I think that the industry is under attack because there’s so much misinformation out there, and it’s so easy to generate that misinformation that spreads like wildfire across social media. Once it’s out there in the media sphere, it’s really hard to rein that back in. So I do think we still need this stopgap, this system of legacy media that — and all media should do this — adheres to ethics and standards but is also able to crunch its content, its long form journalism, into shorter, kind of snippets. 

HPR: To what degree do you see the role of journalism as the ‘fourth branch’ in the checks and balances of governmental systems? 

AS: I think journalists need to play that role of making sure there are checks and balances, especially in terms of government, because we’re not the government. We’re not there to police but to ensure accountability, and I think that’s really, really important.

When you’re in a good newsroom, a journalist knows that you’ve got to have at least three sources before you put anything down. You need to make sure that it’s fact. We do have conversations on background if it’s a higher official. But even then, those stories still have had two other sources attached to them that know the same thing that you’re citing on background. So it’s not just a one-source story. 

I think a journalist’s job is to make sure that whatever they produce is accurate and factual. To take government leaders and officials to task if we realize that, no, you’re stating ‘x’ and it’s actually ‘y,’ but we have to have our concrete evidence there that goes back to really good research. This is a journalist’s role, even more so today, not just with the new administration in the United States but everywhere because there is so much information coming from all different directions, and it is about ensuring accountability.

HPR: What impact do you hope your work has left on your readers? Is there a project or article you are particularly proud of? 
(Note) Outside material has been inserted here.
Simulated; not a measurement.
{"formula": "Ba2SiAs2", "space_group": "P2_1/c", "property": "band gap", "method": {"name": "HSE06, without phonons or spin–orbit coupling, but for the values that name the coupling", "program": "dft"}, "notes": ["HSE06's band edges were sought on its k-mesh, at points where the ground state's bands lie at or near their edges, and where its own levels pointed to a narrower gap. So a place that symmetry doesn't fix is usually taken from those bands, and is only rough.", "Coordinates of k are in the reciprocal axes of the conventional cell."], "values": {"band_gap_eV": 0.79, "gap_type": "indirect", "valence_top_at": "Γ", "conduction_bottom_at": "near k = (0.19, 0, −0.36)", "least_direct_gap_eV": 1.14, "least_direct_gap_at": "Γ", "band_gap_with_spin_orbit_eV": 0.79}, "structure": {"cell": {"a": 8.71, "b": 9.662, "c": 7.59, "beta": 106.39}, "sites": [["Ba", "4e", 0.0046, 0.1458, 0.2621], ["Ba", "4e", 0.4864, 0.6636, 0.104], ["Si", "4e", 0.3651, 0.0132, 0.965], ["As", "4e", 0.2408, 0.5936, 0.6614], ["As", "4e", 0.2454, 0.0969, 0.6733]], "relaxed_in": "r²SCAN+rVV10", "starting_structure": "a guess, made by putting other elements into another crystal's structure, and relaxing or resizing it with learned potentials"}, "ground_state": {"method": "r²SCAN+rVV10", "program": "dft", "energy_above_hull_meV_per_atom": 0, "band_gap_eV": 0.55, "magnetic_order": "none"}, "notes_on_the_results": {"notes": ["Spin–orbit coupling doesn't change the gap in r²SCAN on this structure, and so is taken not to change HSE06's."], "on_the_method": {"known_error": "In our tests on 27 semiconductors to which it gave under 1 eV, HSE06 missed the measured gap by 0.2 eV on average."}}, "run_times": {"this_property": ["HSE06 single point with band energies (20 atoms, 24 k-points, bands at 5 k-points): 52 s on 32 vCPUs (AMD EPYC).", "r²SCAN single point (20 atoms, 20 k-points): 23 s on 4 vCPUs (AMD EPYC).", "r²SCAN single point (20 atoms, 72 k-points): 16 s on 16 vCPUs (AMD EPYC).", "r²SCAN single point with band energies, 2 runs (20 atoms, 40 k-points): 19 s (bands at 27 k-points) and 28 s (bands at 99 k-points) on 16 vCPUs (AMD EPYC).", "r²SCAN+SOC single point with band energies (20 atoms, 24 k-points, with a search for the band edges over many further k-points): 45 s on 16 vCPUs (AMD EPYC).", "Together these used 58 vCPU-minutes.", "Of these, the runs added for a study of the band edges with spin–orbit coupling (methods run: r²SCAN, r²SCAN+SOC) used 30 vCPU-minutes.", "A calculation may also rest on runs that weren't added for it."]}}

AS: I know I’ve had an impact when I get letters from readers. For example, when I was based in Nairobi, I traveled to northern Uganda to write about child soldiers. These soldiers were very young, from seven to 15. They had been strong-armed, coerced into killing people, into joining the rebels, because if they didn’t join, they were going to see their mother’s throat cut or something like that. I was doing the story about them being rescued, and so I went to a facility, an orphanage where they were being cared for. I remember, after writing about these young people who were trying to turn their lives around, who had been helped to turn their lives around. There was just an influx of, ‘Where do I send a donation? How can I help?’

The same thing occurred when I went to Jordan to do a story about Syrian refugees there. This family from Aleppo was forced to flee their home. So many people wanted to write in to help, and I feel that’s when you know that people are listening. 

It doesn’t always have to be good news. Even when people write back and criticize what I have written, that, to me, is rewarding because it means that someone has read my story and I’ve gotten someone thinking. The idea that I’ve provoked a discussion is also very satisfying.